The chapters in this book have used a dynamic perspective to move forwards our understanding of how women’s lives are evolving and in what direction, and how the gender dimension of the system of social inequality is changing. They have also linked the micro- and the macro-elements of such changes in a comparative perspective.

Social change has dramatically altered women’s lives in a number of closely linked ways, such as:

  • • The effects of increasing education on postponement of maternity and family formation processes, and the role of education in influencing labour market participation (Gustafsson, Kenjoh and Wetzels, Chapter Four).

  • • The long-term impact of childbearing on women’s lifetime earnings (Joshi and Davies, Chapter Six).

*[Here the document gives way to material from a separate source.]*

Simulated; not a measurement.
{"material": "Nb₃Rh on BP(001)", "family": "metallic compounds on III–V and II–VI semiconductors", "design": {"semiconductor": "BP", "face": "(001)", "contact": "Nb3Rh"}, "name": "Nb₃Rh on BP(001)", "semiconductor": "BP", "semiconductor_face": "(001)", "contact": "Nb3Rh", "contact_structure": "relaxed from COD 1538197", "contact_space_group": "Pm-3n", "spin": "none, so any magnetic order is left out", "terminating_element": null, "segregated_element": null, "method": "Periodic cells of alternating semiconductor and contact, each with two interfaces and its own orientation of the contact, which takes the strain. The learned potential PET-MAD chose each cell's endings and arrangement. Our DFT code then relaxed all but the semiconductor's middle in r²SCAN (PAW, 480 eV). A barrier joins r²SCAN's Fermi level to the bulk's HSE06 band edges through the electrostatic potential in that middle, with spin–orbit coupling in the valence edge. It and the interface energy are means of the cell's two interfaces. The interface energy is against the bulk semiconductor and the strained contact, whose strain energy is the learned potential's, at the chemical potentials given, which are in the middle of any range that is left free, and against the pure element for any added atoms. That with no reservoir has each cell at the potentials that favour it least, of those that the two crystals allow. A relaxation has settled once its forces are under 0.12 eV/Å and the next step promises under 0.03 eV, or once they are under 0.35 eV/Å and two steps have gained under 0.03 eV.", "check_against_measurements": {"summary": "This method failed its comparison with measurements on such contacts. Against 47 published barriers of cleanly laid contacts on III–V crystals, nearly all pure metals and two on an antimony-covered face, it was 0.30 eV off (root mean square), and 0.19 eV too low on average. The difference between two contacts on one crystal was 0.22 eV off, which is worse than the 0.17 eV of predicting none, though the difference between two semiconductors under one metal did beat that. These compounds, the ordered alloys and interface energies are unchecked. So these values are this method's, and aren't known to be a real contact's.", "properties": {}}, "notes": ["with one cell, the barrier is that of the arrangement found, and another search could give a different one", "every interface is clean and at 0 K; the search lets the outer 3 to 4 Å of each crystal mix, which for a reactive metal can take up most or all of the contact, as that may be only 11 Å thick", "the search is short and can miss the lowest arrangement, and the barriers have no image lowering or band bending", "the k-mesh is shifted to leave out the zone's centre, so states at a band's very edge aren't sampled; a negative barrier means that the Fermi level lies in the band, and its size is rough", "VASP supplied the band edges' small steps from the k-mesh to the true extrema, and the spin–orbit shift"], "caution": "Some of these results are doubtful; see the notes after them.", "electron_barrier_eV": 1.14, "hole_barrier_eV": 0.8, "hse06_band_gap_eV": 1.95, "interface_energy_J_per_m2": 1.15, "interface_energy_with_no_reservoir_J_per_m2": 1.74, "values_are": "means over the cells", "cells_without_a_result": 0, "barrier_standard_error_eV": 0.14, "barrier_standard_error_is": "from the 0.14 eV by which such a contact's cells usually scatter", "chemical_potentials_against_the_elements_eV": {"B": -0.48, "P": -0.48, "Nb": -0.21, "Rh": -0.63}, "cells": [{"contact_face": "(100)", "contact_strains_percent": [-1.6, -1.6], "area_angstrom2": 51.3, "formula": "B45Nb34P52Rh12", "electron_barrier_eV": 1.14, "hole_barrier_eV": 0.8, "interface_energy_J_per_m2": 1.15, "k_mesh": [4, 4, 1], "largest_force_eV_per_angstrom": 0.07, "relaxation_settled": true, "thickest_mixed_layer_angstrom": 0.0, "contact_atoms": 46, "contact_atoms_over_3.6_angstrom_from_the_semiconductors": 30, "structure_from_the_learned_potential": {"lattice_angstrom": [[3.205, 6.409, 0.0], [-6.409, 3.205, 0.0], [-1.973, -2.559, 37.778]], "species": ["Rh", "Nb", "Rh", "Nb", "Nb", "Nb", "Nb", "Nb", "Nb", "Nb", "Rh", "Nb", "Nb", "Rh", "P", "P", "P", "P", "P", "P", "B", "B", "B", "B", "B", "P", "P", "P", "P", "P", "B", "B", "B", "B", "B", "P", "P", "P", "P", "P", "B", "B", "B", "B", "B", "P", "P", "P", "P", "P", "B", "B", "B", "B", "B", "P", "P", "P", "P", "P", "B", "B", "B", "B", "B", "P", "P", "P", "P", "P", "B", "B", "B", "B", "B", "P", "P", "P", "P", "P", "B", "B", "B", "B", "B", "P", "P", "P", "P", "P", "B", "B", "B", "B", "B", "P", "P", "P", "P", "P", "B", "B", "B", "B", "B", "P", "P", "P", "P", "P", "P", "Rh", "Nb", "Nb", "Rh", "Nb", "Nb", "Nb", "Nb", "Nb", "Nb", "Rh", "Rh", "Nb", "Nb", "Nb", "Nb", "Rh", "Rh", "Nb", "Nb", "Nb", "Nb", "Nb", "Nb", "Nb", "Nb", "Rh", "Rh", "Nb", "Nb", "Nb", "Nb"], "cartesian_positions_angstrom": [[-2.668, 7.912, -15.031], [0.12, 7.476, -15.015], [-1.069, 3.066, -15.009], [0.92, 5.078, -15.008], [-3.935, 3.47, -14.923], [-4.723, 5.868, -14.901], [-1.9, 5.499, -13.896], [-0.212, 0.694, -13.435], [-2.356, 2.743, -12.54], [-3.88, 7.404, -12.506], [0.754, 6.314, -12.48], [0.051, 3.572, -12.357], [-1.485, 8.099, -12.263], [-4.33, 4.682, -12.015], [-1.938, 5.161, -11.58], [-4.756, 6.298, -10.299], [1.557, 6.794, -10.263], [-4.774, 3.192, -10.259], [-1.602, 2.664, -10.117], [-1.617, 6.679, -10.114], [0.002, 0.047, -9.14], [0.039, 3.127, -9.117], [-3.224, 6.45, -9.051], [0.01, 6.461, -9.052], [-3.214, 3.156, -9.046], [0.007, 4.792, -8.015], [-3.244, 8.056, -7.962], [-3.175, 4.802, -7.961], [0.041, 1.583, -7.918], [-0.028, 8.014, -7.867], [-1.584, 4.803, -6.831], [1.583, 4.813, -6.823], [-4.775, 4.795, -6.799], [-1.588, 1.603, -6.791], [-1.64, 8.021, -6.783], [-4.808, 3.207, -5.654], [1.609, 3.206, -5.681], [1.596, 6.406, -5.669], [-1.59, 3.21, -5.672], [-1.609, 6.403, -5.677], [-0.005, 6.412, -4.536], [-3.198, 3.204, -4.533], [-3.206, 6.407, -4.536], [-0.004, 0.0, -4.53], [0.008, 3.206, -4.536], [-3.205, 1.602, -3.399], [-3.205, 4.807, -3.399], [-3.205, 8.012, -3.399], [0.0, 1.602, -3.399], [0.0, 4.807, -3.399], [1.602, 4.807, -2.266], [-1.602, 1.602, -2.266], [-1.602, 4.807, -2.266], [-1.602, 8.012, -2.266], [-4.807, 4.807, -2.266], [1.602, 6.409, -1.133], [-1.602, 3.205, -1.133], [-1.602, 6.409, -1.133], [-4.807, 3.205, -1.133], [1.602, 3.205, -1.133], [-3.205, 6.409, 0.0], [0.0, 0.0, 0.0], [0.0, 3.205, 0.0], [0.0, 6.409, 0.0], [-3.205, 3.205, 0.0], [-3.205, 8.012, 1.133], [0.0, 1.602, 1.133], [0.0, 4.807, 1.133], [-3.205, 1.602, 1.133], [-3.205, 4.807, 1.133], [-1.602, 4.807, 2.266], [-1.602, 8.012, 2.266], [-4.807, 4.807, 2.266], [1.602, 4.807, 2.266], [-1.602, 1.602, 2.266], [-1.602, 6.409, 3.399], [-4.807, 3.205, 3.399], [1.602, 3.205, 3.399], [1.602, 6.409, 3.399], [-1.602, 3.205, 3.399], [0.003, 3.202, 4.536], [-0.003, 6.403, 4.536], [-3.205, 3.2, 4.53], [-3.204, 6.416, 4.533], [-0.001, 0.008, 4.536], [0.004, 4.798, 5.676], [-3.203, 1.595, 5.668], [-3.208, 4.806, 5.654], [-3.211, 8.024, 5.671], [-0.003, 1.608, 5.682], [-1.613, 4.768, 6.783], [-1.603, 8.025, 6.791], [-4.796, 4.837, 6.799], [-1.61, 1.58, 6.824], [1.604, 4.825, 6.829], [-1.607, 6.379, 7.864], [-4.789, 3.244, 7.918], [1.606, 3.232, 7.958], [-1.648, 3.163, 7.962], [1.615, 6.413, 8.015], [-3.159, 6.397, 9.041], [-0.041, 3.184, 9.05], [-0.056, 6.418, 9.049], [-6.334, 3.24, 9.117], [-3.254, 3.204, 9.139], [-2.671, 8.006, 10.113], [-0.272, 4.79, 10.113], [-3.192, 4.838, 10.257], [-0.386, 7.962, 10.258], [0.118, 1.652, 10.298], [1.251, 4.462, 11.575], [-4.676, 5.278, 12.022], [-1.69, 4.917, 12.266], [2.842, 6.456, 12.362], [0.108, 7.155, 12.47], [-0.989, 2.524, 12.513], [-2.731, 7.254, 12.535], [-3.892, 2.982, 13.433], [0.922, 4.508, 13.894], [0.553, 1.68, 14.902], [-3.461, 5.676, 14.921], [-3.056, 8.538, 15.011], [-1.492, 3.735, 15.025], [-1.865, 0.918, 15.006], [-1.057, 6.526, 15.009], [0.951, 4.506, 16.4], [-3.874, 2.918, 16.226], [-4.664, 5.306, 17.559], [0.139, 6.922, 17.601], [-2.654, 7.329, 17.581], [-1.072, 2.514, 17.574], [2.963, 6.53, 17.6], [-1.881, 4.918, 17.598], [0.938, 4.517, 18.931], [-3.862, 2.908, 18.847], [-3.469, 5.738, 20.168], [1.354, 7.307, 20.183], [-3.072, 8.522, 20.216], [-1.456, 3.718, 20.175], [-1.057, 6.512, 20.201], [0.542, 1.725, 20.196], [0.946, 4.526, 21.552], [-3.873, 2.906, 21.379]]}, "structure_relaxed_in_r2scan": {"lattice_angstrom": [[3.205, 6.409, 0.0], [-6.409, 3.205, 0.0], [-1.965, -2.62, 37.758]], "species": ["Rh", "Nb", "Rh", "Nb", "Nb", "Nb", "Nb", "Nb", "Nb", "Nb", "Rh", "Nb", "Nb", "Rh", "P", "P", "P", "P", "P", "P", "B", "B", "B", "B", "B", "P", "P", "P", "P", "P", "B", "B", "B", "B", "B", "P", "P", "P", "P", "P", "B", "B", "B", "B", "B", "P", "P", "P", "P", "P", "B", "B", "B", "B", "B", "P", "P", "P", "P", "P", "B", "B", "B", "B", "B", "P", "P", "P", "P", "P", "B", "B", "B", "B", "B", "P", "P", "P", "P", "P", "B", "B", "B", "B", "B", "P", "P", "P", "P", "P", "B", "B", "B", "B", "B", "P", "P", "P", "P", "P", "B", "B", "B", "B", "B", "P", "P", "P", "P", "P", "P", "Rh", "Nb", "Nb", "Rh", "Nb", "Nb", "Nb", "Nb", "Nb", "Nb", "Rh", "Rh", "Nb", "Nb", "Nb", "Nb", "Rh", "Rh", "Nb", "Nb", "Nb", "Nb", "Nb", "Nb", "Nb", "Nb", "Rh", "Rh", "Nb", "Nb", "Nb", "Nb"], "cartesian_positions_angstrom": [[-2.693, 7.955, -15.006], [0.104, 7.518, -14.981], [-1.109, 3.136, -14.967], [0.907, 5.115, -14.973], [-3.963, 3.514, -14.884], [-4.748, 5.901, -14.9], [-1.918, 5.608, -13.857], [-0.257, 0.722, -13.46], [-2.383, 2.733, -12.511], [-3.94, 7.491, -12.46], [0.685, 6.298, -12.444], [0.034, 3.515, -12.339], [-1.524, 8.156, -12.225], [-4.283, 4.724, -12.036], [-1.815, 5.104, -11.557], [-4.727, 6.307, -10.285], [1.553, 6.769, -10.232], [-4.78, 3.252, -10.254], [-1.595, 2.634, -10.113], [-1.622, 6.636, -10.1], [0.004, 0.041, -9.128], [0.052, 3.122, -9.13], [-3.216, 6.429, -9.032], [0.0, 6.447, -9.048], [-3.214, 3.155, -9.056], [0.004, 4.783, -8.009], [-3.233, 8.046, -7.955], [-3.171, 4.79, -7.948], [0.037, 1.581, -7.916], [-0.028, 8.01, -7.874], [-1.58, 4.795, -6.822], [1.585, 4.809, -6.825], [-4.778, 4.789, -6.796], [-1.592, 1.604, -6.792], [-1.634, 8.018, -6.782], [-4.807, 3.203, -5.653], [1.611, 3.204, -5.68], [1.595, 6.405, -5.671], [-1.592, 3.206, -5.668], [-1.605, 6.401, -5.675], [-0.004, 6.411, -4.535], [-3.199, 3.204, -4.531], [-3.204, 6.406, -4.537], [-0.005, -0.001, -4.531], [0.008, 3.204, -4.537], [-3.205, 1.602, -3.399], [-3.205, 4.807, -3.399], [-3.205, 8.012, -3.399], [0.0, 1.602, -3.399], [0.0, 4.807, -3.399], [1.602, 4.807, -2.266], [-1.602, 1.602, -2.266], [-1.602, 4.807, -2.266], [-1.602, 8.012, -2.266], [-4.807, 4.807, -2.266], [1.602, 6.409, -1.133], [-1.602, 3.205, -1.133], [-1.602, 6.409, -1.133], [-4.807, 3.205, -1.133], [1.602, 3.205, -1.133], [-3.205, 6.409, 0.0], [0.0, 0.0, 0.0], [0.0, 3.205, 0.0], [0.0, 6.409, 0.0], [-3.205, 3.205, 0.0], [-3.205, 8.012, 1.133], [0.0, 1.602, 1.133], [0.0, 4.807, 1.133], [-3.205, 1.602, 1.133], [-3.205, 4.807, 1.133], [-1.602, 4.807, 2.266], [-1.602, 8.012, 2.266], [-4.807, 4.807, 2.266], [1.602, 4.807, 2.266], [-1.602, 1.602, 2.266], [-1.602, 6.409, 3.399], [-4.807, 3.205, 3.399], [1.602, 3.205, 3.399], [1.602, 6.409, 3.399], [-1.602, 3.205, 3.399], [0.004, 3.206, 4.536], [-0.002, 6.406, 4.535], [-3.203, 3.2, 4.531], [-3.203, 6.415, 4.531], [0.001, 0.008, 4.537], [0.01, 4.805, 5.675], [-3.199, 1.596, 5.67], [-3.201, 4.807, 5.652], [-3.204, 8.023, 5.668], [0.002, 1.612, 5.68], [-1.607, 4.776, 6.782], [-1.602, 8.024, 6.791], [-4.787, 4.837, 6.796], [-1.603, 1.586, 6.824], [1.616, 4.829, 6.822], [-1.598, 6.383, 7.874], [-4.782, 3.243, 7.916], [1.622, 3.238, 7.948], [-1.634, 3.177, 7.954], [1.629, 6.415, 8.008], [-3.151, 6.401, 9.056], [-0.017, 3.194, 9.032], [-0.034, 6.411, 9.048], [-6.323, 3.258, 9.13], [-3.242, 3.21, 9.128], [-2.631, 8.02, 10.113], [-0.22, 4.788, 10.101], [-3.244, 4.836, 10.255], [-0.356, 7.963, 10.232], [0.109, 1.683, 10.284], [1.312, 4.588, 11.558], [-4.716, 5.339, 12.032], [-1.738, 4.891, 12.226], [2.901, 6.449, 12.337], [0.116, 7.109, 12.454], [-1.07, 2.477, 12.461], [-2.73, 7.236, 12.515], [-3.918, 2.956, 13.465], [0.812, 4.501, 13.861], [0.524, 1.667, 14.897], [-3.501, 5.663, 14.886], [-3.122, 8.518, 14.97], [-1.53, 3.733, 15.007], [-1.896, 0.92, 14.979], [-1.098, 6.526, 14.988], [0.933, 4.489, 16.382], [-3.91, 2.898, 16.22], [-4.687, 5.293, 17.573], [0.107, 6.904, 17.608], [-2.686, 7.318, 17.566], [-1.101, 2.508, 17.563], [2.928, 6.513, 17.574], [-1.903, 4.904, 17.573], [0.91, 4.502, 18.94], [-3.891, 2.885, 18.824], [-3.496, 5.717, 20.186], [1.327, 7.297, 20.194], [-3.1, 8.5, 20.197], [-1.49, 3.706, 20.15], [-1.084, 6.502, 20.21], [0.525, 1.713, 20.185], [0.915, 4.519, 21.546], [-3.9, 2.879, 21.381]]}}], "notes_on_the_results": {"notes": ["in cell 1 the two interfaces together are rich in the semiconductor's anions, as the search could choose among a face's endings and add atoms; a real contact with fewer to draw on could have another barrier", "the search could add or remove atoms at the chemical potentials given, as if from a reservoir, and the interface energy includes what that gained; had the two crystals been their only source, with pure elements left over, the same cells would give 1.74 J/m², or less if those elements reacted in turn"]}, "run_times": ["structure search with the learned potential PET-MAD (143 atoms): 969 s on 16 vCPUs (AMD EPYC).", "r²SCAN relaxation in our DFT code (143 atoms): 113 s on 16 vCPUs (AMD EPYC).", "r²SCAN single point in our DFT code (143 atoms): 336 s on 16 vCPUs (AMD EPYC)."]}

  • • The consequences of relationship dissolution for women (Dewilde, Chapter Five).

  • • Gender differences in the impact of precarious employment on young people, and its association with unemployment (Kurz, Chapter Seven).

  • • The effect of changes in employment, and in particular the large growth in self-employment, on women’s lives. Self-employment, as far as employment law and regulation are concerned, is indeed more vulnerable than employee status (Dex and Smith, Chapter Eight).

  • • The relationship between human capital and social capital on participation in the labour market, and on the gender wage gap (Sugihashi and Dale, Chapter Nine).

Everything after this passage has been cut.